Segment Start: Selected extract
Understanding the Execution Pipeline

If you've made it this far you know that at its core, angr is a highly flexible and intensely instrumentable emulator. In order to get the most mileage out of it, you'll want to know what happens at every step of the way when you say path_group.step().

This is intended to be a more advanced document; you'll need to understand the function and intent of PathGroup, ExplorationTechnique, Path, SimState, and SimEngine in order to understand what we're talking about at times! You may want to have the angr source open to follow along with this.

Path Groups

So you've called for a step to occur. Time to begin our journey.

step()

PathGroup.step() function takes many optional parameters. The most important of these are stash, n, until, and step_func. n is used immediately - the step() function loops, calling the _one_step() function and passing on all its parameters until either n steps have happened or some other termination condition has occurred. If n is not provided, it defaults to 1, unless an until function is provided, in which case it is 100000 - effectively infinite.

Before any of the termination conditions are checked, however, step_func is applied - this function takes the current path group and returns a new path group to replace it. In writing a step function, it is useful to recall that most common path group functions also return a path group - if the path group is immutable (immutable=True in the constructor), it is a new object, but otherwise it is the same object as before.

Now, we check the termination conditions - either the stash we are operating on ("active" by default) has gone empty, or the until callback function returns True. If neither of these conditions are satisfied, we loop back around to call _one_step() again.

_one_step()
Segment End: Selected extract
Task to carry out
Use the text on angr's execution pipeline to answer these questions.
(a) What value does n default to when neither n nor an until function is provided?
(b) Which stash is operated on by default?
(c) What does the step_func function take, and what does it return?
Segment Start: Collected material
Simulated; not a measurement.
{"formula": "Y2FeSbO7", "space_group": "Imma", "property": "electronic permittivity and Born charges", "method": {"name": "HSE06 perturbation theory, with the ions held, on the structure from r²SCAN+U (U = 2.5 eV on Fe), in its magnetic order", "program": "dft", "known_error": "In our tests of HSE06 on 15 magnetic insulators, beside four in which it gave no value or didn't finish, the electronic permittivity was typically 6% from the measured one, and no crystal's mean error was much over 10%, except in two compounds of Eu, whose values were 20 and 51% too high."}, "notes": ["The indices and the reflectance, at normal incidence, hold well below the gap and above the vibrations, and the polarisability is by Clausius and Mossotti's relation. A single permittivity is a mean over directions, and the single index and the reflectance follow from the mean electronic permittivity. The principal indices are listed lowest first, and the birefringence is their spread.", "Tensors have x along a and y in the plane of a and b, and a Born tensor is that of the atom at its site's listed position, with a row for each direction of the field. An element's sites are numbered in the structure's order.", "The structure's stability wasn't tested in HSE06.", "The values leave out spin–orbit coupling.", "The remaining notes are on the crystal's structure and ground state.", "In our tests on oxides, the gap in r²SCAN with a U missed measured ones by 0.5 eV on average, and was about as often too wide as too narrow.", "r²SCAN+U can choose the wrong magnetic order, or give one to a crystal that really has none."], "values": {"electronic_permittivity": 4.2, "refractive_index": 2.05, "principal_refractive_indices": [2.02, 2.031, 2.097], "birefringence": 0.077, "reflectance_below_the_gap": 0.118, "electronic_polarisability_Å3_per_formula_unit": 16.5, "electronic_permittivity_tensor": [[4.4, 0, 0], [0, 4.08, 0], [0, 0, 4.13]], "born_charges_e": [{"site": "Y1", "mean": 3.86, "tensor": [[3.76, 0, 0], [0, 3.94, -0.03], [0, -0.11, 3.88]]}, {"site": "Y2", "mean": 3.88, "tensor": [[3.92, 0, 0.15], [0, 3.82, 0], [0.14, 0, 3.9]]}, {"site": "Fe", "mean": 3.94, "tensor": [[4.16, 0, -0.61], [0, 3.93, 0], [-0.51, 0, 3.72]]}, {"site": "Sb", "mean": 4.92, "tensor": [[5.03, 0, 0], [0, 4.82, -0.35], [0, -0.21, 4.93]]}, {"site": "O1", "mean": -2.6, "tensor": [[-2.69, 0, 0], [0, -2.5, 0], [0, 0, -2.61]]}, {"site": "O2", "mean": -2.33, "tensor": [[-1.8, 0, 0], [0, -3.08, 0], [0, 0, -2.1]]}, {"site": "O3", "mean": -2.6, "tensor": [[-3.43, 0, 0], [0, -2.01, 0], [0, 0, -2.36]]}, {"site": "O4", "mean": -2.27, "tensor": [[-2.24, -0.09, -0.33], [-0.13, -2.23, -0.33], [-0.36, -0.31, -2.34]]}]}, "structure": {"cell": {"a": 7.187, "b": 7.31, "c": 10.213}, "sites": [["Y", "4a", 0, 0, 0], ["Y", "4c", 0.25, 0.25, 0.25], ["Fe", "4d", 0.25, 0.25, 0.75], ["Sb", "4b", 0, 0, 0.5], ["O", "4e", 0, 0.25, 0.1268], ["O", "4e", 0, 0.25, 0.4219], ["O", "4e", 0, 0.25, 0.8377], ["O", "16j", 0.2037, 0.0354, 0.6256]], "relaxed_in": "r²SCAN+U (U = 2.5 eV on Fe)", "starting_structure": "a calculated one from the Materials Project"}, "ground_state": {"method": "r²SCAN+U", "program": "dft", "energy_above_hull_meV_per_atom": 0, "magnetic_order": "antiferromagnetic"}, "run_times": {"this_property": ["HSE06 single point (22 atoms, 16 k-points, spin-polarised): 36 s on 16 vCPUs (Intel Xeon).", "HSE06 DFPT permittivity and Born charges with their ground state (22 atoms, 16 k-points, further k-points of its own for the field's response, spin-polarised): 6.5 min on 32 vCPUs (Intel Xeon).", "Together these used 3.7 vCPU-hours."]}}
Segment End: Collected material
The completed task
(a) 1
(b) "active"
(c) It takes the current path group and returns a new path group to replace it.